I had the same problem with my music collection... most tools/scripts were noisy (listing filenames) or did checksums of file contents, which is far too slow...
Special characters, spaces, and symbols made this challenging... the strategy is to MD5sum the sorted file names along with the parent directory, then the script can sort hashes to find duplicates.
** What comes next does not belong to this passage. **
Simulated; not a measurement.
{"formula": "GaTa4Se8", "space_group": "F-43m", "property": "Raman spectrum", "method": {"name": "harmonic modes at Γ, from force constants by perturbation theory in r²SCAN", "program": "The DFT code, with our own scripts for the modes and their symmetries", "known_error": "In our tests on 8 metals, half of 23 measured Raman lines were met within 2.1%, but three were 13 to 15% off; none of those crystals had an imaginary mode at Γ."}, "notes": ["Only a few kinds of bond are examined in naming a mode's motion, so it may also stretch others.", "The lines' areas aren't calculated.", "A negative frequency is an imaginary one.", "The k-points can move a metal's low modes far: in our tests a denser mesh raised one by half in one metal, and made a large imaginary one real in another.", "The values leave out spin–orbit coupling."], "caution": "Some of these results are doubtful; see the notes after them.", "values": {"lines_allowed_by_symmetry": 12, "strongest_line_cm-1": null, "strongest_line_percent_of_area": null, "strongest_line_efficiency_1e-9_per_cm_per_sr": null, "total_efficiency_1e-9_per_cm_per_sr": null, "lines": [{"frequency_cm-1": -86, "symmetry": "T2", "kinetic_energy_and_motion": "Ta 70%, Se 28%"}, {"frequency_cm-1": 75, "symmetry": "E", "kinetic_energy_and_motion": "Ta 73%, Se 27%"}, {"frequency_cm-1": 115, "symmetry": "T2", "kinetic_energy_and_motion": "Se 50%, Ga 37%"}, {"frequency_cm-1": 158, "symmetry": "E", "kinetic_energy_and_motion": "Se 98%"}, {"frequency_cm-1": 178, "symmetry": "A1", "kinetic_energy_and_motion": "Ta 86%"}, {"frequency_cm-1": 178, "symmetry": "T2", "kinetic_energy_and_motion": "Se 83%; stretches Ta–Se"}, {"frequency_cm-1": 198, "symmetry": "T2", "kinetic_energy_and_motion": "Se 73%, Ta 27%"}, {"frequency_cm-1": 210, "symmetry": "E", "kinetic_energy_and_motion": "Se 76%, Ta 24%; stretches Ta–Se"}, {"frequency_cm-1": 220, "symmetry": "A1", "kinetic_energy_and_motion": "Se 98%"}, {"frequency_cm-1": 233, "symmetry": "T2", "kinetic_energy_and_motion": "Ga 52%, Se 48%; stretches Ga–Se"}, {"frequency_cm-1": 271, "symmetry": "A1", "kinetic_energy_and_motion": "Se 88%; stretches Ta–Se"}, {"frequency_cm-1": 278, "symmetry": "T2", "kinetic_energy_and_motion": "Se 74%, Ta 25%; stretches Ta–Se"}], "optical_modes_by_where_symmetry_allows_them": {"Raman": "3A1 + 3E", "Raman and infrared": "6T2", "neither Raman nor infrared": "3T1"}}, "structure": {"cell": {"a": 10.442}, "sites": [["Ga", "4a", 0, 0, 0], ["Ta", "16e", 0.3979, 0.3979, 0.3979], ["Se", "16e", 0.1348, 0.1348, 0.1348], ["Se", "16e", 0.6352, 0.6352, 0.6352]], "relaxed_in": "r²SCAN", "starting_structure": "a measured one from the Crystallography Open Database"}, "ground_state": {"method": "r²SCAN", "program": "dft", "energy_above_hull_meV_per_atom": 2, "magnetic_order": "none"}, "notes_on_the_results": {"notes": ["In r²SCAN the crystal has no gap, so any laser would be in resonance.", "An imaginary frequency means that in r²SCAN the crystal would distort along that vibration. Moving the atoms along the vibration at 86i cm⁻¹ would lower the space group to R3m or Imm2, or further, depending on how its components are combined.", "Its harmonic spectrum, by frozen waves, has a mode of 89i cm⁻¹ at L, so the crystal may distort at 0 K, and all of this is for the undistorted structure.", "The remaining notes are on the crystal's structure and ground state.", "The ground state's Fermi level lies about 0.3 eV above a gap of about 0.4 eV, with 1 electron between them for every 13 atoms."]}, "run_times": {"this_property": ["r²SCAN DFPT Γ-point phonons with their ground state (13 atoms, 7×7×7 k-mesh): 17 min on 16 vCPUs (Intel Xeon)."]}}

We must sort children file names, as find does not guarantee file order in two different directories.
Bash Script (Debian 10):
#!/bin/bash
# usage: ./find_duplicates tunes_dir
# output: c547c3bcf85b9c578a1a52dd20665343 - /mnt/tunes/soul brothers/Motherlode
# MD5 is generated from all children filenames + album folder name
# sort list by MD5 then list duplicate (32bit hashes) representing albums
# Album/CD1/... Album/CD2/... will show (3) results if Album is duplicated
# CD1/2 example is indistinguishable from Discography/Album/Song.mp3
if [ $# -eq 0 ]; then
echo "Please supply tunes directory as first arg"
exit 1
fi
# Using absolute path of tunes_dir param
find $(readlink -f $1) -type d | while IFS= read -r line
do
cd "$line"
children=$(find ./ -type f | sort)
base=$(basename "$line")
sum=$(echo $children $base | md5sum)
echo $sum $line
done | sort -n | uniq -D -w 32
Directory structure:
user@pc:~/test# find . -type d
./super soul brothers
./super soul brothers/Stritch's Brew
./super soul brothers/Fireball!
./super soul brothers/Motherlode
./car_tunes
./car_tunes/Fireball!
Example output:
user@pc:~# ./find_duplicates test/
07b0f79429663685f4005486af20247a - /root/test/car_tunes/Fireball!
07b0f79429663685f4005486af20247a - /root/test/super soul brothers/Fireball!